Waiting Game For Americans in Israel After FAA Flight Ban
Read this story in My Champlain Valley
SHELBURNE, Vt. - Barrie Silver met her husband Gary Coffey on a trip to Israel in 1989.
"We met on this program and fell in love...with each other, and the country," Silver said.
The Vermont mom was eager to send her 16-year-old daughter Mira Coffey on a four-week trip of a lifetime to the holy land through the youth group BBYO.
"We knew Israel was a pretty volatile place, and we had some concerns about what was happening in the Middle East," Silver said. But she never expected the level of conflict that has built between Israel and Hamas over the past month.

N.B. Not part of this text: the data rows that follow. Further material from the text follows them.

[PET-OMat-S (machine-learned potential)] WZrSe2Te2 [P3m1], substitutional antimony impurity at the zirconium site, 1 in 4 (remark: doubtful: it includes the strain energy of another functional's geometry): substitution energy = 3.13 eV
[PBEsol] Ti2CN [I4_1/amd], substitutional phosphorus impurity at the nitrogen site, 1 in 8 (remark: doubtful: it includes the strain energy of another functional's geometry): substitution energy = 4.19 eV
[MACE-MPA-0 (machine-learned potential)] Zn2KBO3Cl2 [R32], substitutional sulfur impurity at the chlorine site, 1 in 8: substitution energy = 3.07 eV
[PBE] Sn3Ge2SiN8 [Pm], substitutional bismuth impurity at the tin site (site 3 of 3), 1 in 9: substitution energy = 2.51 eV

Computed values

Compound  Space group  Functional  Remark  Result
Cs2PbO3  Cmcm  r2SCAN  -  theoretical least direct gap 2.05 eV
Ge2H6BrCl  Cm  r2SCAN+D4  -  net magnetic moment 0.00 μB/atom
Pm4Lu2O9  Cm  r2SCAN  -  volume 14.5 Å³/atom
La2CdO4  C2/m  derived from the RPA on the volume (on PBEsol's orbitals)  -  density by the RPA 6.13 g/cm³
CsCl-type YSb  Pm-3m  r2SCAN+rVV10  -  net magnetic moment 0.00 μB/atom
layered perovskite K2La2Ti3O10  -  r2SCAN  -  density 4.89 g/cm³; energy above competing phases -5 meV/atom; cohesive energy 6.38 eV/atom
HfTiO4  P2/c  r2SCAN  -  shear modulus 67 GPa; Young's modulus 178 GPa
TiV2S4  C2/m  PBEsol  the magnetic order is undecided  net magnetic moment 0.12 μB/atom
MnAlF5  Cmcm  PBE0  -  band gap by PBE0 6.85 eV
Cs3NiO2(O2)  P-1  r2SCAN+U  -  density 4.81 g/cm³; energy above competing phases 34 meV/atom
BaSr3FeO5  Pmmm  r2SCAN+rVV10  -  net magnetic moment 0.00 μB/atom
Ti2NbSi6  Fddd  r2SCAN  -  net magnetic moment 0.00 μB/atom
CsNiF6  P-1  r2SCAN+U  -  volume 16.1 Å³/atom
Li2Mn3F12  Cmm2  r2SCAN+U  -  volume 11.5 Å³/atom
Ta11Re2Os3Se2  P4mm  r2SCAN+rVV10  -  formation energy -0.40 eV/atom
Rb3NiO2(O2)2  C2/c  r2SCAN+U  -  density 3.35 g/cm³; energy above competing phases 39 meV/atom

- uncharged aqueous species [Zr(HPO$_4$)(H$_2$PO$_4$)(OH)(H$_2$O)$_5$], dodecahedral, singlet, ligand bound by 2 phosphoryl O, protonated at phosphoryl O ×3; ligand, in any protonation state: phosphate: B3LYP-D4/C-PCM with 12 explicit outer waters mean coordination bond length ⟨Zr–O(phosphoryl)⟩ 2.101 Å, d$_{avg}$(Zr–OH) 2.083 Å, average Zr–OH₂ bond length 2.322 Å, number of hydrogen bonds accepted from the solute by outer-shell water molecules 7, number of hydrogen bonds accepted from outer-sphere water molecules 7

| formula | symmetry | system | method | remark | formation energy [eV] |
|---|---|---|---|---|---|
| dizirconium carbide (Zr2C) | P-3m1 | neutral interstitial zirconium (Zr_i), C-rich limit, 27-atom supercell | rev-vdW-DF2 | doubtful: it includes the strain energy of another functional's geometry | 5.55 |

DFT results

We ran DFT-PBEsol on anatase TiO2 and found that its conduction-band effective mass is 0.56 m_e. When it is measured, the electron mass is 1 m_e (anatase, approximate).

We ran DFT (LDA) on zinc-blende ZnS [F-43m] (+0.8% biaxial strain in the (001) plane) and found that its conduction-band effective mass is 0.17 m_e. In the lab, unstrained ZnS (cubic, F-43m) shows an electron mass of 0.34 m_e.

Mira left for Israel July 1, the day after the bodies of three murdered Israeli teenagers were found. When she landed on July 2, a Palestinian teen had also been killed.
Tuesday, the FAA banned US airlines from flying to and from Tel Aviv, after a rocket landed just a mile from Ben Gurion International Airport.
Mira is supposed to fly home Monday. This is just the latest development in four weeks of worry for her family in Vermont.
"One night they were in Eilat, there were two...rockets that were fired," Silver said. "And there was an air raid siren in the middle of the night and the kids were supposed to go to the bomb shelter in the hotel."
Silver never considered pulling her daughter out of the war zone, trusting the years of cooperation between U.S. tour groups and the Israeli Government.
"They have a security guard, they have an Israeli guide," she said.
Now it's a waiting game to see if planes will be safely taking off in time for Mira's return home.
"We can really only hope for the best," Silver said.
The F.A.A. only banned US airlines from flying for 24 hours, but will reevaluate Wednesday. European airlines are also considering halting travel to the region.
Secretary of State John Kerry is in Cairo trying to broker a cease-fire.